Switzerland’s largest asset manager suffered net outflows of €3.6bn in April, having had redemptions of €430mn in March, according to Morningstar data that excludes money market and funds of funds.
“Large mergers end up with a longer than anticipated integration period due to organisational complexity,” said Amin Rajan, chief executive of asset management consultancy Create-Research.
“In asset management, organisational stability is vital during the transition phase, otherwise clients tend to walk away with their money,” he added.
This article was previously published by Ignites Europe, a title owned by the FT Group.
According to a person close to UBS, the firm expects to see fluctuations in flows as it integrates Credit Suisse’s products.
The firm’s fund flows in April were “within the normal range” for products of their size, the person added.
Valerio Baselli, investment specialist at Morningstar, said some of the flows reflected top-down asset allocation shifts in UBS’s wealth management channels, “which regularly see large shifts between asset classes and have repeatedly made a noticeable imprint on European fund flows”.
UBS AM and the former Credit Suisse Asset Management business together garnered net inflows to their European funds of €7.9bn between December 2023 and February 2024, suggesting a recovery was under way for the combined business.
Since the completion of the Credit Suisse acquisition in June last year, UBS has been working on its transition plan to bring together the two managers’ fund ranges, including liquidating funds that will not be included in the firm’s product range.
But inflows to the combined European fund range began to slow last month and have worsened in April, Morningstar data shows.
As separate entities, UBS suffered outflows of €1.6bn in April, while Credit Suisse had outflows of €2bn.
Cumulative net flows for the Swiss fund house remain positive over the year to date, however, with UBS garnering inflows of €8.4bn and Credit Suisse having net outflows of €5.8bn over the first four months of the year.
In April, most of UBS’s outflows related to passive products, totalling €2.6bn, despite the wider shift towards passive investments in the industry.
By contrast, BlackRock was the best-selling firm in April with €8.5bn of inflows.

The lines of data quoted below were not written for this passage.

Compound, Space group, Functional, Remark, Result
Ca0.5Pb0.5Zr0.5Hf0.5O3/K0.5Ag0.5TaO3 on K0.5Na0.5TaO3(001), -, an ML model of a dielectric-dependent hybrid + SOC, this method failed a lab check, electron barrier from the first layer into the second -1.75 eV
amorphous Lu75Sn25 oxide, -, ML-r²SCAN+rVV10, a learned potential made the glass, density 8.62 g/cm³
GaSb/In0.25Al0.75As0.625Sb0.375 on In0.25Al0.75As(001), -, ML-HSE06 + SOC, this method failed a lab check, electron barrier from the first layer into the second -0.01 eV
(001)-oriented Sc2Zr3Ge5 surface, Cmcm, ML-r2SCAN meta-GGA, -, work function 3.70 eV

Machine-learning estimates (not calculations)

ML-HSE06 run on cubic YVF6 (211) surface [Fm-3m], from the bulk band edges finished: ionization potential (IP) = 7.70 eV
ML-r2SCAN run on rhombohedral Ba2Mg(BO3)2 (0001) surface [R-3m], from the bulk band edges finished: ionization potential (IP) = 3.76 eV
ML-r2SCAN run on TiVIrAl [F-43m], (210) surface, from the bulk band edges finished: ionization potential (IP) = 3.97 eV
ML-r2SCAN run on rhombohedral YScO3 (11-20) surface [R3c], from the bulk band edges finished: ionization potential (IP) = 6.68 eV
ML-HSE06 run on rhombohedral Li6WS2O12 (3-1-21) surface [R-3], from the bulk band edges finished: ionization potential (IP) = 7.89 eV
ML-r2SCAN run on monoclinic Ag2ZnSiSeS3 (010) surface [Cm], from the bulk band edges finished: ionization potential (IP) = 5.91 eV
ML-r2SCAN run on orthorhombic Na3POS3 (110) surface [Cmc21], from the bulk band edges finished: ionization potential (IP) = 5.71 eV
ML-r2SCAN run on orthorhombic SrHfF6 (001) surface [Cmme], from the bulk band edges finished: ionization potential (IP) = 9.46 eV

# Neural-network predictions

| crystal | space group | case | functional | remark | result |
|---|---|---|---|---|---|
| palladium | Fm-3m | W as a dilute alloying solute | ML-DFT-r2SCAN | - | heat of solution from its element -0.84 eV |
| amorphous C31N21Si21H27 at 2.897 g/cm³ | - | - | ML-r2SCAN+rVV10 | a learned potential made the glass | Young's modulus 290 GPa |
| Si channel with a Ba2Nd2O5 dielectric | - | - | ML-r2SCAN with hybrid band edges | a learned potential made the glass; this method failed a lab check; 4f levels left out | electron barrier 1.13 eV |
| (001)-oriented MnFePo2 surface | Pccm | - | ML-r2SCAN+rVV10 | - | ionization potential 4.57 eV |
| CaZnSe2 | Cm | - | ML-r2SCAN+rVV10 | - | shear modulus 11.3 GPa |
| Sr2Cu3BPtC3 | C2/c | - | ML-DFT-r2SCAN | - | estimated band gap 0.00 eV |
| (001)-oriented MgMo3S4 surface | P-1 | from the bulk band edges | ML-DFT-HSE06 | - | ionization potential 5.43 eV |
| LaHf12 | I4/mmm | - | ML-DFT-r2SCAN | - | plasma frequency 2.66 eV |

Output of a DFT surrogate for known or invented materials (not first-principles results).

We ran ML-r²SCAN+rVV10 on triclinic CsTcHBr6 (P-1) and found that its electron effective mass is 9.6 m_e.

We ran ML-r²SCAN on trigonal BaCa2F6 (P-31m) and found that its high-frequency dielectric constant is 2.02.

When the (10-11) surface of NaSc3Se4 (P63/mmc) is calculated with ML-r²SCAN, the vacuum work function is 3.14 eV.

When monoclinic RhAg2Ga8 (C2/m) is calculated with ML-r²SCAN, the estimated band-gap energy is 0.00 eV.

We ran ML-r²SCAN on Nd2SiO5 (P21/c) and found that its formation energy from the elements is -3.55 eV atom⁻¹.

We ran ML-r²SCAN on the amorphous SiO2/HfO2 interface modified by an oxide layer of 50 at.% C and 50 at.% W on a cation basis (remark: a learned potential made the glass; this method failed a lab check; the HfO2 is largely crystalline) and found that its shift in threshold voltage is -0.342 V.

We ran ML-r²SCAN on Ba5Ca24B4Pt4 (Pmm2) and found that its B0 is 19.5 GPa.

When tetragonal Ra8HfTiMn4Sn2O22 (I4/mmm) is calculated with ML-r²SCAN, the formation energy from the elements is -2.71 eV atom⁻¹.

We ran ML-r²SCAN+rVV10 on the (001) facet of tetragonal Y5HgTe4 (I4/m) and found that its surface energy per unit area is 0.68 J/m².

We ran ML-r²SCAN on Ta2TcC (I41/amd) and found that its shear modulus is 133 GPa.

When the (110) facet of orthorhombic SiSe2 (Pnma) is calculated with ML-r²SCAN, the surface energy per unit area is 0.08 J/m².

We ran an ML model of a dielectric-dependent hybrid + SOC on LaGaO3/KTaxSb1−xO3 (x = 0.5) on a (001) KNbO3 substrate (remark: this method failed a lab check) and found that its ΔEc (second layer relative to the first layer) is -0.84 eV.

Some €8.2bn of these sales related to passive funds, including exchange traded funds.
Vanguard and State Street were the second and third best-selling firms, with €4.8bn and €2.2bn of inflows respectively, the lion’s share of which also related to passive funds.
Next to UBS, Eurizon was the second-worst selling firm, experiencing outflows of €2.6bn, mostly from its mixed asset funds.
Eurizon did not respond to a request to comment.
Overall, European mutual funds and ETFs received inflows of €11.5bn in April, with €13.4bn moving into passive funds, while €1.9bn flowed out of actively managed funds.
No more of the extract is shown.